NASA on Wednesday revealed images from the New Horizons spacecraft that flew by Pluto one day earlier.

By Amanda Barnett and Ben Brumfield

"Yesterday, America's space program took another historic leap for humankind. Today, the New Horizons team is bringing what was previously a blurred point of light into focus," spokesman Dwayne Brown said.

Pluto up close
The images the craft took and transmitted back to Earth are from the closest point the probe came to the dwarf planet as it made its milestone in space exploration history.

The Pluto mission completes the reconnaissance of the classical solar system, and it makes the United States the first nation to send a space probe to every planet from Mercury to Pluto.

The flyby came 50 years after the Mariner 4 probe accomplished the first flyby of Mars, which sent back the first photos of another planet taken close up from space.

"I think it's fitting that on that 50th anniversary, we complete the initial reconnaissance of the planets with the exploration of Pluto," said Alan Stern, the mission's principal investigator.

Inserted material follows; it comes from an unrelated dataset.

Simulation summary

With transition-state theory on optB88-vdW//r²SCAN+rVV10, we obtain for the reaction O-H* + Ru(EtCp)(dmpd) → O-Ru(EtCp)* + Hdmpd (Ru(EtCp)(dmpd) = (2,4-dimethylpentadienyl)(ethylcyclopentadienyl)ruthenium) at a full inhibitor layer of bis(dimethylamino)dimethylsilane (bound by SiMe2(NMe2)2 + H* → SiC4H12N* + C2H7N; 2.1 per nm²), less one molecule per cell, on a-SiO₂ (4.1 OH/nm²) (1.45 nm² cell, gas at 10 Pa) (remark: not checked against measurements; one patch of a glass that a learned potential made; the reference layer relaxed to a lower form; the slab has a lower form; with estimated vibrations) a −k_B d ln k_des/d(1/T) of the gaseous product at 250 °C of 1.12 eV and a log10 of the desorption rate constant of the gaseous product in s⁻¹ at 250 °C of 8.8.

Computed values

Within GGA-PBEsol, the 8-formula-unit anatase TiO2 cell containing 2 Gd_Ti and 1 oxygen vacancy (V_O) (lowest in energy of the arrangements tried, relaxed to σij = 0, P1 space group, ideal anatase frame with a ≤ b, one domain, fixed-strain response at 0 K) (remark: the same calculation in r2SCAN+rVV10 missed its lab check; the anatase cell is probably only metastable; the anatase cell is partly reconstructed) is found to have a mean static permittivity of 22.5, a static permittivity along a of 23.0, a static permittivity along b of 20.5 and a static permittivity along c of 23.9.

With Wednesday's photos, New Horizons is also sending a banquet of knowledge to scientists.

Charon
In the weeks that New Horizons was homing in on Pluto, NASA and its partner, the Johns Hopkins University Applied Physics Laboratory, published a barrage of images. First, they showed blurry spots that grew larger.

By Tuesday, clear photos revealed the contours of the planet's surface and of its largest moon, Charon. Wednesday images and information are just the beginning of 16 months' worth of data the probe will send back to Earth.

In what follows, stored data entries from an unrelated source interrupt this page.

We ran r²SCAN+DMFT at 600 K, paramagnetic on tetragonal ThMnSiN [P4/nmm] (double counting: following, bands: r2scan, kelvin: 600) and found that its DMFT spectral gap in the paramagnetic state is 0.0 eV, its long-time local moment from DMFT is 2.47 Bohr magnetons and its DMFT instantaneous local magnetic moment is 2.98 Bohr magnetons.

We ran DFT-PBEsol on Mg3CrTi2N6 [P2/c] and found that its enthalpy of formation is -1.2 eV/atom.

We ran r²SCAN+rVV10 on SmAlSF4 [Pm] and found that its calculated density is 4.85 g/cm3 and its formation energy ΔEcp relative to the most competing phases is 68 meV/atom.

We ran DFT (r2SCAN) on Cu2NbO3 [P2/c] (remark: the magnetic order is undecided) and found that its maximum magnetic moment on an individual atom is 0.62 Bohr magnetons, its μ0M is 0.04 T, its absolute value of the spin polarization at EF is 49 % and its energetic preference for ferromagnetism over the lowest-lying alternative ordering is 0.0 meV per magnetic atom.

When InZr3N5 [P-1] is calculated with DFT (r2SCAN), the calculated density is 6.20 g/cm3, the formation energy ΔEcp relative to the most competing phases is 44 meV/atom and the cohesive energy is 6.21 eV/atom.

We ran r²SCAN+rVV10 on the tetragonal AgCu₂AsS₄(123) surface [I-4] (remark: may be polar) and found that its γ_surf is 0.5 J m⁻².

When Co2ZrAl [Fm-3m] is calculated with DFT (r2SCAN), the calculated density is 6.98 g/cm3, the formation energy ΔEcp relative to the most competing phases is -86 meV/atom, the cohesive energy is 5.20 eV/atom and the DOS(EF) is 0.24 per eV per atom.

We ran r²SCAN+rVV10 on triclinic ordered InTe₀.₅S₂.₅ [P1] and found that its volume is 28 Å^3/atom.

We ran r²SCAN+U on tetragonal RbKMnV₂O₇ [P4₂/mnm] and found that its volume is 18 Å^3/atom.

We ran DFT (r2SCAN) on orthorhombic Al₂WO₅ [Pnnm] and found that its enthalpy of formation is -2.7 eV/atom.

We ran DFT (r2SCAN) on rhombohedral Zr₃O₂ [R3m] and found that its theoretical minimum direct band gap is 0.48 eV.

We ran DFT (r2SCAN) on tetragonal Ni₂Pd₅Zn [I4/mmm] and found that its enthalpy of formation is -0.2 eV/atom.

We ran DFT-PBEsol on hexagonal AcCoNi₄ [P-6m2] and found that its total magnetic moment per atom is 0.4 Bohr magnetons per atom.

When monoclinic ScNbF₇ [C2/m] is calculated with r²SCAN+rVV10, the maximum magnetic moment on an individual atom is 0.52 Bohr magnetons, the μ0M is 0.00 T and the energetic preference for ferromagnetism over the lowest-lying alternative ordering is -5 meV per magnetic atom.

We ran hybrid DFT (HSE06) on orthorhombic ordered Ta₀.₅Nb₀.₅S₂ [Pmma] and found that its theoretical minimum direct band gap is 0.61 eV.

We ran r²SCAN+rVV10 on triclinic Sb₂Si₃S₆ [P-1] and found that its volume is 25 Å^3/atom.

Calculated properties

formula; symmetry; case; method; remark; heat of formation [eV per atom]; expt.
HgS; P63mc; started as P63mc (form 2); PBEsol; -; -0.17; HgS (cinnabar (red), P3121): formation enthalpy = -13.9 kcal/mol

It wasn't a sure bet that New Horizons would survive to send the images, after passing by projectiles racing through Pluto's gravitational field.

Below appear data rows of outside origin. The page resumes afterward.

DFT results

* the gas-phase dissociative ionization e⁻ + W(O)H2 → WH2 + O⁺ + 2 e⁻: B2GP-PLYP-D3(BJ)//ωB97X-D3(BJ) (remark: not checked against measurements) thermodynamic threshold (T = 0 K) 21.48 eV
* the gas-phase dissociative electron attachment e⁻ + GeH2(PMe3) → GeH(PMe3) + H⁻: CCSD(T)//ωB97X-D3(BJ) (remark: not checked against measurements) thermodynamic threshold (T = 0 K) 2.25 eV
* dissociative attachment process e + SnCl3(NCO) → Cl + SnCl2(NCO)⁻ in the gas phase: PBE0-D3(BJ)//ωB97X-D3(BJ) (remark: not checked against measurements) thermodynamic threshold (T = 0 K) -0.57 eV
* gas-phase electron-impact dissociative ionization ZrI2 + e⁻ → I⁺ + ZrI + 2e⁻: ωB97M-V//ωB97X-D3(BJ) (remark: not checked against measurements; includes a large, rough spin-orbit shift; a ground state's spin is unsure) thermodynamic threshold (T = 0 K) 14.12 eV
* the gas-phase dissociative ionization e⁻ + WHF2 → WHF + F⁺ + 2 e⁻: PBE0-D3(BJ)//ωB97X-D3(BJ) (remark: not checked against measurements; a ground state's spin is unsure) thermodynamic threshold (T = 0 K) 23.18 eV
* La⁻ + F channel of DEA to gaseous LaF: B2GP-PLYP-D3(BJ)//ωB97X-D3(BJ) (remark: not checked against measurements; an atom's spin-orbit lowering may be too small) thermodynamic threshold (T = 0 K) 6.32 eV
* gas-phase dissociative electron attachment e⁻ + Nb(O)Me3 → Nb(O)Me2 + CH3⁻: ωB97M-V//ωB97X-D3(BJ) (remark: not checked against measurements) thermodynamic threshold (T = 0 K) 3.04 eV
* ionizing collision of an electron with a free ZnF molecule yielding Zn + F⁺ + 2e: r2SCAN-D4//ωB97X-D3(BJ) (remark: not checked against measurements) thermodynamic threshold (T = 0 K) 20.64 eV
* dissociative electron capture by gaseous Mo(CO)3(PH3) to form the Mo(CO)3⁻ anion and neutral PH3: ωB97M-V//ωB97X-D3(BJ) (remark: not checked against measurements) thermodynamic threshold (T = 0 K) 0.14 eV
* gas-phase dissociative electron attachment e⁻ + AlCl2(NMe2) → AlCl2⁻ + NMe2: ωB97M-V//ωB97X-D3(BJ) (remark: not checked against measurements) thermodynamic threshold (T = 0 K) 1.62 eV
* dissociative attachment process e + C4H2 → H + CHCCC⁻ in the gas phase, parent molecule: butadiyne: CCSD(T)//ωB97X-D3(BJ) (remark: not checked against measurements) thermodynamic threshold (T = 0 K) 2.10 eV
* gas-phase dissociative electron attachment e⁻ + Si(NMe2)3(OMe) → Si(NMe2)3 + OCH3⁻: B2GP-PLYP-D3(BJ)//ωB97X-D3(BJ) (remark: not checked against measurements) thermodynamic threshold (T = 0 K) 3.68 eV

Collisions with dust particles could have ripped through the probe like shotgun blasts, since the spacecraft moves about 8.5 miles per second. That's about 40 times as fast as a bullet exiting a gun barrel.

New Horizons went incommunicado for 12 hours as it passed Pluto, and mission managers packed into mission control held their breaths. The radio silence was planned, while the craft collected data on Pluto and its five moons, but it was during that most dangerous phase.